Canned black turtle beans from last year’s garden.

This recipe comes from Daisy Luther’s The Prepper’s Canning Guide. (You can read my review of this book here.) My own recipe notes follow.

Basic Pork and Beans

5 lbs dried beans (any sort)
1 – 2 lbs ham, bacon, or salt pork (optional)
salt (optional)
6 small onions, halved
6 cups water or broth
12 bay leaves

Wash and sort dried beans. Soak in hot water at least 2 hours or overnight. Discard soaking water, add fresh water and bring to a boil. Drain the beans again, reserving the cooking water. Distribute the pork in the sterile jars. Add the soaked beans, filling the jar no more than 3/4 full.

Filling only 3/4 full allows room for the beans to
expand as they cook during the canning process.

Add salt, bay leaves, and onion. Ladle boiling water or broth over beans, leaving 1.5 inches of headspace. The broth must cover the beans and there must be enough room for the beans to expand during pressure canning.

Black beans make a dark broth, don’t they? An inch &
a half is more headspace than I’m used to so I measured
and adjusted the liquid to see what it looked like.

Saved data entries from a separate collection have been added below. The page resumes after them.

Task: estimate the PBEsol result for ordered AgAl0.5Ga0.5O2 (R-3m, no. 166).
Answer: formation enthalpy -1.65 eV atom⁻¹

Q: What does PET-OMAD-S (machine-learned potential) give for SrCu (I4/mmm, no. 139)?
A: The formation enthalpy is 0.05 eV atom⁻¹.

Q: What does rSCAN give for RbCuAlF6 (P312, no. 149) (remark: doubtful: it includes the strain energy of another functional's geometry)?
A: The formation enthalpy is -2.97 eV atom⁻¹.

Task: estimate the PBEsol result for CoNiAg2 (P-6m2).
Answer: formation enthalpy 0.38 eV atom⁻¹

Q: What does r²SCAN give for Cs2PtCl4IBr (I4mm)?
A: The formation enthalpy is -1.41 eV atom⁻¹.

Q: What does PBEsol give for Ti4MoCo (Cmmm, no. 65)?
A: The formation enthalpy is -0.17 eV atom⁻¹.

Q: What does r²SCAN-L give for Zr4InSiC2 (P-6m2, no. 187)?
A: The formation enthalpy is -0.80 eV atom⁻¹.

Q: What does HSE06 give for MgTa2S4 (Pnnm, no. 58)?
A: The formation enthalpy is -1.35 eV atom⁻¹.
Simulation summary

| formula | system | theory | remark | result |
|---|---|---|---|---|
| Al(CH3)* + H* → Al* + CH4* on Al/Ir-terminated IrAl(110) | - | rev-vdW-DF2 | - | Al–C distance in the transition state, breaking bond 2.15 Å; C···H distance in the TS geometry (bond making) 1.41 Å; magnitude of the TS imaginary frequency with the slab atoms held fixed 1316 cm^-1; q_Bader(ads) at the TS 1.30 e; E_ZPE(TS) − E_ZPE(IS) -0.02 eV |
| Langmuir–Hinshelwood step Al(CH3)(a) + H(a) → Al(a) + CH4(a) on the Al-terminated (110) face of Al3Ta | - | rev-vdW-DF2 | - | Al–C distance in the transition state, breaking bond 2.24 Å; C···H distance in the TS geometry (bond making) 1.43 Å; magnitude of the TS imaginary frequency with the slab atoms held fixed 1336 cm^-1; E_ZPE(TS) − E_ZPE(IS) -0.01 eV |
| the reaction AlH(CH3)2Cl* + ScCl2* → AlH(CH3)Cl* + Sc(CH3)Cl2* on Al/Sc-terminated Al3Sc(111) | - | rev-vdW-DF2 | the saddle is only one stage's, and another may be higher; the barrier may be too low, as DFT didn't follow the whole path; DFT didn't follow the whole path | Al–C distance in the transition state, breaking bond 2.91 Å; C···Sc distance in the TS geometry (bond making) 2.32 Å; magnitude of the TS imaginary frequency with the slab atoms held fixed 70 cm^-1; q_Bader(ads) at the TS -1.01 e; E_ZPE(TS) − E_ZPE(IS) -0.01 eV |
| reaction Al(C2H5)(hfac)* → Al(hfac)* + C2H5* on Al-terminated θ-CuAl2(001) | hfac: hexafluoroacetylacetonate | rev-vdW-DF2 | - | Al–C distance in the transition state, breaking bond 2.96 Å; magnitude of the TS imaginary frequency with the slab atoms held fixed 19 cm^-1; q_Bader(ads) at the TS -2.18 e; E_ZPE(TS) − E_ZPE(IS) -0.05 eV |
| reaction Al(CH3CH(CH2)CH3)3* → Al(CH3CH(CH2)CH3)2* + CH3CH(CH2)CH3* on Al/Ni-terminated NiAl(110) precovered with 12.2 Al per nm² | 1.64 nm² cell | rev-vdW-DF2 | - | Al–C distance in the transition state, breaking bond 2.70 Å; magnitude of the TS imaginary frequency with the slab atoms held fixed 60 cm^-1; q_Bader(ads) at the TS -0.54 e; E_ZPE(TS) − E_ZPE(IS) -0.02 eV |
| reaction AlH(Cp)* → AlH* + (Cp)* on Al/Rh-terminated RhAl(110) | - | rev-vdW-DF2 | - | Al–C distance in the transition state, breaking bond 2.76 Å; magnitude of the TS imaginary frequency with the slab atoms held fixed 131 cm^-1; q_Bader(ads) at the TS 0.51 e; E_ZPE(TS) − E_ZPE(IS) -0.02 eV |
| the reaction AlH(CH3)Br* → AlHBr* + CH3* on Al-terminated Al3Ti(110) | - | rev-vdW-DF2 | the saddle is mainly another motion than the bond's breaking | Al–C distance in the transition state, breaking bond 2.29 Å; magnitude of the TS imaginary frequency with the slab atoms held fixed 118 cm^-1; q_Bader(ads) at the TS -1.11 e; E_ZPE(TS) − E_ZPE(IS) -0.03 eV |
| the reaction Al(CH3CH(CH2)CH3)2(acac)* → Al(CH3CH(CH2)CH3)(acac)* + CH3CH(CH2)CH3* on Al-terminated RuAl(100) | acac: acetylacetonate | rev-vdW-DF2 | - | Al–C distance in the transition state, breaking bond 2.18 Å; magnitude of the TS imaginary frequency with the slab atoms held fixed 37 cm^-1; q_Bader(ads) at the TS -2.00 e; E_ZPE(TS) − E_ZPE(IS) 0.00 eV |
| Al(CH3)2Cl* → Al(CH3)Cl* + CH3* on Mo(321) | - | rev-vdW-DF2 | a lower path, on which other bonds change too, may exist; it probably has a faster way to split; further bonds break past the saddle | Al–C distance in the transition state, breaking bond 2.43 Å; magnitude of the TS imaginary frequency with the slab atoms held fixed 143 cm^-1; q_Bader(ads) at the TS -0.45 e; E_ZPE(TS) − E_ZPE(IS) -0.02 eV |
| surface reaction AlH(CH3)2Cl* + TiCl3* → Ti(CH3)Cl3* + AlH(CH3)Cl* on the Al-terminated γ-TiAl(110) surface | - | rev-vdW-DF2 | - | Al–C distance in the transition state, breaking bond 2.24 Å; C···Ti distance in the TS geometry (bond making) 3.04 Å; magnitude of the TS imaginary frequency with the slab atoms held fixed 110 cm^-1; q_Bader(ads) at the TS -2.73 e; E_ZPE(TS) − E_ZPE(IS) 0.03 eV |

r2SCAN on HSE06 geometries gives the C_{i} defect in zincblende SiC (3C polytype, charge +1, spin 1/2, about D2 symmetry, nucleus: C with 4 Si at 1.86 to 1.89 Å, 5.76 Å from the atom with the most spin, mean of 4 alike) (remark: in a test radical the isotropic part was over 25% off the all-electron value) an isotropic ¹³C hyperfine coupling a of 4.32 MHz and an axial ¹³C hyperfine coupling b (A∥ = a + 2b) of 0.43 MHz.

## Cu2 Sr2 Zn1 [No. 12], Li replacing Cu, sublattice concentration 1/14
GGA-PBEsol results
substitution energy E_sub: 0.2 eV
First-principles data

[WC] C15 YIr2, V_Ir[0], Ir-rich environment, 24 atoms per supercell (remark: doubtful: it includes the strain energy of another functional's geometry): energy of formation = 2.48 eV
[PBE+rVV10L] ordered MoS1.5Se0.5 [Pmn2_1, orthorhombic], V_S[0] (site 3 of 3), 24-atom supercell, referenced to the pure elements (remark: doubtful: it includes the strain energy of another functional's geometry): energy of formation = 3.06 eV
According to r²SCAN+SOC, HfTa2C2 [Immm] has an electronic DOS in a window of about ±0.4 eV centered on the Fermi energy of 0.289 states/eV per atom.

At the HISS level, V2MoWO10 (space group P-4) (remark: not the ground state; doubtful: it includes the strain energy of another functional's geometry) shows a ΔH_mix relative to VMoO5 (P4/n) and VWO5 (P4/n) of 0.232 meV/atom.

Simulation summary

the gas-phase ion-pair formation e⁻ + BH2(NEtMe) → BH2⁻ + NEtMe⁺ (rearranged) + e⁻ / B2GP-PLYP-D3(BJ)//ωB97X-D3(BJ) (remark: not checked against measurements; a ground state's spin is unsure) / thermodynamic energy threshold E_thr at 0 K: 10.58 eV
H_O in a-GaZnO (Ga:Zn = 2:1), mean over 12 sites with 2×Ga + 1×Zn around each / HSE06 (remark: a learned potential made the glass; not checked against measurements; the RPA puts such levels lower in energy; some of its traps are shallow in r2SCAN, and may ionise in a larger cell) / transition level (+/-) below E_c: -0.27 eV / energy of the conduction band minimum relative to the (+1/-1) transition level, after any downhill hop at each charge: -0.31 eV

DFT results

Hf3TiC2As2 (P3m1); r2SCAN; absorption of a small sphere in water (400 to 700 nm): 12 μm²/μm³; absorption of a small sphere in water (700 to 1350 nm): 7.8 μm²/μm³
LaFeCo2 (R-3m); r2SCAN; shear modulus: 21.0 GPa; Young's modulus: 58.2 GPa; Poisson ratio: 0.39; density: 7.06 g/cm³; hydrostatic bulk modulus: 85.0 GPa; universal anisotropy index: 4.0
BaAu2As2 (C2/m); r2SCAN; formation energy: -0.58 eV/atom
Pd8In2Al (Immm); r2SCAN; absorption of a small sphere in water (400 to 700 nm): 22 μm²/μm³; absorption of a small sphere in water (700 to 1350 nm): 4.7 μm²/μm³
barium ruthenium phosphide BaRu2P2 in I4/mmm by r²SCAN => logarithmic mean energy of the phonons that couple in r2SCAN 18.6 meV, product of λ and the phonons' mean square energy in r2SCAN 158 meV²
calcium palladium hydride CaPdH in P4/mmm by r²SCAN => logarithmic mean energy of the phonons that couple in r2SCAN 31.1 meV, London penetration depth without defects in r2SCAN 41 nm, coherence length without defects in r2SCAN 3414 nm, product of λ and the phonons' mean square energy in r2SCAN 1912 meV²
First-principles data

Compound, Symmetry, Case, Theory, Remark, Formation enthalpy [eV per atom]
mercury zinc selenide HgZnSe2, "P3m1, trigonal", -, PBE+D3(BJ), doubtful: it includes the strain energy of another functional's geometry, -0.39
gallium aluminum nitride Ga2AlN3, "Imm2, orthorhombic", -, MACE-MPA-0 (machine-learned potential), -, -0.84
intermetallic TiTaRu2Al2, "Pmm2, orthorhombic", -, DFT (PBE), doubtful: it includes the strain energy of another functional's geometry, -0.43
In3Al3P3SbAs2, "P31m, trigonal", -, DFT-LDA, -, -0.27
hafnium titanium nitride HfTi2N3, "P-3m1, trigonal", -, BLYP, doubtful: it includes the strain energy of another functional's geometry, -1.84
GeHfO4, "P63mc, hexagonal", -, revPBE, -, -2.27
spinel CuTiCrS4, "Imma, orthorhombic", -, DFT (PBEsol), -, -0.95
In2BrI, Amm2, "sheet, 1 layer", DFT-LDA, -, -0.72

Calculated properties

Re3S6Te2Ti (P3m1) was studied in GGA-PBEsol, where its density of states within about 0.4 eV of the Fermi level equals 0.649 states/eV per atom and its largest spin moment on one atom equals 0.000 μB.
Cl4CsK2Tl (P2/m) was studied in HSE (remark: without LO-TO splitting), where its top optical phonon equals 150 cm-1.
Within HSE, Na2PtS2 (Cmc2_1) is found to have a computed band gap of 2.27 eV.
Within GGA-PBEsol, Cu2IrZn (I4/mmm) is found to have an elastic Debye temperature of 298.3 K.
Within HSE, Hg2MgPbS4 (I-42m) is found to have an energy of formation of -0.58 eV/atom.
Within CAM-B3LYP, FLaTe (R-3m) is found to have a computed smallest direct gap of 5.010 eV.
Within GGA-PBEsol, tetragonal rutile O2Sn (ε_biax = +1.5% in the (100) plane) is found to have a lowest optical phonon at the zone centre (negative if imaginary) of 110.4 cm⁻¹.
PbZrO3 (R-3) was studied in GGA-PBEsol, where its mean electronic relative permittivity equals 5.326, its long-wavelength refractive index (mean over directions) equals 2.308 and its birefringence (extraordinary less ordinary index) equals -0.106. In experiments on PbZrO3 (Pbam), the electronic permittivity is 4.8 and the refractive index is 2.2 (at 589 nm, greatest principal value).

First-principles data

Ru(0001) with 1 ML of H in fcc sites, O atom (in HO4Ru; bonded to H and Ru) of reacted RuO4 (turned into HO4Ru (with H from the slab, on Ru)), coverage 0.99 per nm²
functional: PBEsol ΔSCF on r2SCAN+rVV10 geometries
remark: its lab check passed, but had no case like this; other products may be lower
O 1s core-electron binding energy (CEBE) from E_F on a scale anchored to one measured line: 530.71 eV

a-InGaZnO₄ at a low density of 5.53 g/cm³, O atom (bonded to 1 In, 1 Ga and 1 Zn at 1.84 to 2.16 Å), defect-free, quenched sample 1
functional: LAK on r2SCAN geometries
remark: such values missed their lab check; a learned potential made the glass
¹⁷O C_Q: 4.25 MHz

amorphous SiO₂ with 4.1 OH/nm², reaction Ru(tmm)(CO)3 → Ru(tmm)(CO)2* + CO (Ru(tmm)(CO)3 = tricarbonyl(trimethylenemethane)ruthenium) at a full inhibitor layer of 1,2,4-triazole (bound by triazole + OH* → C2H2N3* + H2O; 3.4 per nm²), less one molecule per cell,, 1.45 nm² cell, gas at 10 Pa
functional: transition-state theory on optB88-vdW//r2SCAN+rVV10
remark: not checked against measurements; one patch of a glass that a learned potential made; the slab has a lower form; with estimated vibrations
log10 of the rate constant from the adsorbed state in s⁻¹ at 250 °C: -5.8

amorphous HfO₂ with 6.7 OH/nm², reaction O-H* + HfCp(NMe2)3 → O-Hf(C5H5)(NMe2)2* + HNMe2 (HfCp(NMe2)3 = (cyclopentadienyl)tris(dimethylamido)hafnium) at a full inhibitor layer of iodoethane (bound by EtI → C2H5* + I*; 1.7 per nm²), less one molecule per cell,, 1.19 nm² cell, gas at 10 Pa
functional: transition-state theory on HSE06-D3(BJ)//r2SCAN+rVV10
remark: not checked against measurements; one patch of a glass that a learned potential made; with estimated vibrations
log10 of the net rate per site in s⁻¹ at 150 °C, for this reaction in the absence of competing ones: 4.1
log10 of the net rate per site in s⁻¹ at 250 °C, for this reaction in the absence of competing ones: 4.1
log10 of the net rate per site in s⁻¹ at 350 °C, for this reaction in the absence of competing ones: 3.3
Calculated properties

Rb₃GdHf₂O₄N₂ in No. 12, (131) surface
functional: DFT (r2SCAN)
surface energy per unit area: 0.58 J/m^2

ThScCu₄ in No. 216, (211) surface
functional: DFT (r2SCAN)
surface energy per unit area: 1.44 J/m^2

Mg₄Ni₃O₈ in No. 139, (101) surface
functional: DFT (r2SCAN)
surface energy per unit area: 2.44 J/m^2

Cs₈TlPb₈Br₂₃ in No. 8, (100) surface
functional: r2SCAN+rVV10
remark: perhaps lowered by a distortion
surface energy per unit area: 0.21 J/m^2

TlFe(CO₃)(TeO₃) in No. 1, (001) surface
functional: r2SCAN+U+rVV10
remark: may be polar
surface energy per unit area: 0.28 J/m^2

RbLa₄InTe₄ in No. 12, (102̄) surface
functional: r2SCAN+rVV10
surface energy per unit area: 0.55 J/m^2

SrLu₂Ga₂OS₆ in No. 149, (101̄1) surface
functional: r2SCAN+rVV10
remark: may be polar
surface energy per unit area: 0.75 J/m^2

MgSO₄ (anhydrous magnesium sulfate) in No. 88, (001) surface
functional: DFT (r2SCAN)
surface energy per unit area: 0.09 J/m^2

RbSbO3 in R-3, (0001) surface
functional: r2SCAN+rVV10
surface energy per unit area: 0.30 J/m^2

BeZnGe₂As₄ in No. 7, (100) surface
functional: DFT (r2SCAN)
surface energy per unit area: 0.68 J/m^2

P₂O₃ (phosphorus(III) oxide) in No. 4, (100) surface
functional: r2SCAN+rVV10
remark: perhaps lowered by a distortion
surface energy per unit area: 0.91 J/m^2

CuAl₃PN₅ in No. 20, (111) surface
functional: DFT (r2SCAN)
remark: may be polar
surface energy per unit area: 2.46 J/m^2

Calculated properties

PbTi2O6 (space group Pbcn)
functional: the study of doping limits (r2SCAN, against HSE06's band edges)
p-type doping limit above the VBM: 1.23 eV
n-type doping limit below the CBM: 0.61 eV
Calculated properties

C2H10N2O5 in P2_12_12, No. 18, external pressure of 8 GPa by rVV10 => lowest ω_opt(Γ) (< 0 if imaginary) 67.06 cm-1
LuAg2 in P6/mmm, No. 191 by GGA-PBEsol => lowest ω_opt(Γ) (< 0 if imaginary) 59.41 cm-1
C14H14N4O6 in P-1, No. 2, external pressure of 3 GPa by PET-OMat-S+D3(BJ) (machine-learned potential) => lowest ω_opt(Γ) (< 0 if imaginary) 68.62 cm-1
HfSnSe4 in P-3m1, No. 164, (0001) biaxial strain, ε = +1% by optB88-vdW => lowest ω_opt(Γ) (< 0 if imaginary) 17.20 cm-1
Zr3CoBi in P2_1/m, No. 11 by GGA-PBEsol => lowest ω_opt(Γ) (< 0 if imaginary) 55.39 cm-1
Cd3Hg3S2Te4 in P3m1 by PET-OMat-S (machine-learned potential) => lowest ω_opt(Γ) (< 0 if imaginary) 15.78 cm-1
MgTi4Co5 in P4/mmm, No. 123 by SevenNet-0 (machine-learned potential) => lowest ω_opt(Γ) (< 0 if imaginary) 57.58 cm-1
Ti2RuNiBi2 in I-42d, No. 122 by SevenNet-0 (machine-learned potential) => lowest ω_opt(Γ) (< 0 if imaginary) 40.65 cm-1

Computed values

Calculations on the etch step (*O)2GeF2 + HF(g) → (*O)GeF3 + *OH (HF breaking the Ge-O back bond; once the site has reacted with 1 HF; Ge in place of the reacting Si atom) on α-cristobalite SiO2(101) with 4.9 single silanols per nm² (1.63 nm² cell) with r2SCAN+rVV10 (remark: charges from the smooth valence density) yield a total Bader charge Q of the gas-derived atoms in the adsorbed-product structure of 0.00 e.

With r2SCAN+rVV10, we obtain for the etch step (*N)2(*NH)SiCl + HF(g) → (*N)2SiClF···*NH2 (HF adding across the Si-N back bond (to *NH)) on β-Si3N4(0001) with 6.0 NH2 and 6.0 NH per nm² (1.50 nm² cell) (remark: charges from the smooth valence density) a Σq_Bader (gas-derived atoms, TS) of -0.25 e and a total Bader charge Q of the gas-derived atoms in the adsorbed-product structure of -0.36 e.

Computed values

r2SCAN meta-GGA predicts that the (101) surface of Ba2Sr2Mn2TaSbO11F (space group I41) (remark: may be polar) has a surface energy of 1.0 J/m2.
r2SCAN meta-GGA predicts that the (01-18) surface of Sc2SeS (space group R3m) has a surface energy of 1.0 J/m2.
r2SCAN meta-GGA predicts that the (210) surface of Ta2IrSi (space group P42/n) has a surface energy of 2.5 J/m2.
r2SCAN meta-GGA predicts that kesterite-type CZGS(101) has a surface energy of 0.5 J/m2.
r2SCAN meta-GGA predicts that the (103) Nb$_{10}$V$_{14}$GaSn$_7$H$_2$ surface (space group Pmmm) has a surface energy of 1.9 J/m2.
r2SCAN meta-GGA predicts that the (111) GdTi$_4$Fe$_5$ surface (space group P4/m) has a surface energy of 1.8 J/m2.
r2SCAN meta-GGA gives the (010) Cs$_2$BaTe$_2$O$_8$ surface (space group Cm) a surface energy of 0.4 J/m2.
r2SCAN meta-GGA predicts that the (001) Ca2TiReO6 surface (space group P21/c) has a surface energy of 1.5 J/m2.
r2SCAN meta-GGA gives the (010) MgZnSe$_2$ surface (space group Pna2$_1$) a surface energy of 0.4 J/m2.
r2SCAN meta-GGA gives the (131) Nd$_2$Fe$_3$CoSi$_4$ surface (space group C222) a surface energy of 1.5 J/m2.
r2SCAN meta-GGA gives the (01$\bar{1}$5) BiNbReO$_6$ surface (space group R3) a surface energy of 0.8 J/m2.
r2SCAN+U gives the (11$\bar{2}$0) MnTiO$_3$ surface (space group R3c) a surface energy of 1.3 J/m2.
r2SCAN meta-GGA gives the (2$\bar{1}$$\bar{1}$6) CsMg(BF$_4$)$_3$ surface (space group R$\bar{3}$) a surface energy of 0.1 J/m2.
DFT (PBEsol) gives the (101) LuCoC surface (space group P4$_2$/mmc) a surface energy of 1.9 J/m2.
r2SCAN+rVV10 predicts that the (021) surface of Cd5InSb2As3 (space group Cc) (remark: perhaps lowered by a distortion) has a surface energy of 0.6 J/m2.
r2SCAN meta-GGA gives the (110) HfZn$_3$ surface (space group Cmcm) a surface energy of 1.3 J/m2.
r2SCAN+rVV10 predicts that the (0001) Ca$_2$RuO$_3$(OH)$_3$ surface (space group R3) has a surface energy of 0.7 J/m2.
r2SCAN meta-GGA predicts that the (112) BaHgO$_2$ surface (space group I4/mcm) has a surface energy of 0.4 J/m2.
r2SCAN meta-GGA predicts that the (201) Si$_3$N$_4$ surface (space group Pnma) (remark: may be polar) has a surface energy of 2.3 J/m2. When Si3N4 (phase not stated) is measured, the mean surface energy is 1.8 J/m² (clean powder surface).
r2SCAN meta-GGA gives the (010) FeCo$_2$B surface (space group Pnma) a surface energy of 2.8 J/m2.
r2SCAN+rVV10 gives the (100) KNaHgSn surface (space group P2$_1$/m) a surface energy of 0.3 J/m2.
r2SCAN meta-GGA predicts that the (120) surface of VMnC (space group P21212) has a surface energy of 2.5 J/m2.
r2SCAN meta-GGA predicts that the (10$\bar{1}$1) ZrCo$_3$ surface (space group R$\bar{3}$m) has a surface energy of 2.3 J/m2.
r2SCAN+U predicts that the (01$\bar{1}$8) AlCr$_7$O$_{12}$ surface (space group R$\bar{3}$) has a surface energy of 1.7 J/m2.
r2SCAN meta-GGA predicts that the (101) BeB$_2$O$_4$ surface (space group I$\bar{4}$2d) (remark: may be polar) has a surface energy of 1.7 J/m2.
r2SCAN meta-GGA gives the (011) GeTcO$_4$ surface (space group Pmn2$_1$) (remark: may be polar) a surface energy of 1.5 J/m2.
r2SCAN+rVV10 predicts that the (11$\bar{2}$3) Rb$_3$TlAt$_4$ surface (space group R$\bar{3}$m) has a surface energy of 0.2 J/m2.
r2SCAN+U+rVV10 gives the (10-10) surface of FeMoCl6 (space group P-31m) a surface energy of 0.1 J/m2.
r2SCAN meta-GGA predicts that the (21$\bar{3}$1) Mn$_3$CoSi$_4$ surface (space group R3) has a surface energy of 1.9 J/m2.
r2SCAN meta-GGA gives the (101) OII-HfO$_2$ surface a surface energy of 1.4 J/m2.
r2SCAN meta-GGA predicts that the (10$\bar{1}$0) VCrAl surface (space group P$\bar{3}$m1) has a surface energy of 2.2 J/m2.
r2SCAN+U gives the (011) MnFeF$_5$ surface (space group Pnma) (remark: perhaps lowered by a distortion) a surface energy of 0.5 J/m2.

Secure lids and process in pressure canner at 10 lbs pressure (adjusted for altitude): 75 minutes for pints, 90 minutes for quarts. Makes 7 quarts.

Recipe Notes

  • Soaking. I’ve read that some folks skip the soaking and put them in the jar dry, but this results in partially cooked canned beans. If that’s what one is used to and willing to finish the cooking after opening the jar, no problem. I’d rather have something ready to heat and eat, so this was an important step for me. It didn’t add any work, just time.
  • When I do a shorter soak (a couple of hours instead of overnight), I like to first bring the beans and water to a boil. I find this helps with the cooking time.
  • Soaking water. It’s discarded because it contains the undigestible starches in the beans that give you gas! Use it to water plants or feed it to the pigs (who don’t are about gas). Rinse the beans and cook in fresh water or broth.
  • Salt is optional because some people like to salt after they open the jar. I add salt when I’m canning. This is a prepper thing for me; salt may not be readily available in a hard-times situation, so I like my canned foods with just enough salt to not need any more. 
  • Headspace. All of my jars’ contents were low, like in the first photo, making me wonder if I could have done with less headspace. According to safety guidelines, 1 inch of headspace is usually left for starchy low acid pressure canned foods to allow for safe processing. In looking at recipes from other sources, I find one inch commonly recommended for dried beans. I didn’t lose any liquid during processing, but I can’t help but think a little extra broth wouldn’t hurt and would ensure the beans remained completely covered in liquid during storage. 
  • Yield. I’m guessing this varies according to the type of bean. I only had about 3 pounds of dried turtle beans but still got 7 quarts.
One jar didn’t seal so we had a chance to try them. They were perfect!

Scrambled eggs on a flour tortilla topped with black beans & sriracha sauce

The whole process turned out to be much easier than I thought. Like bone broth, I think this makes for a good wintertime canning project! Now I’m ready to try some of the other canned bean recipes in Daisy’s book!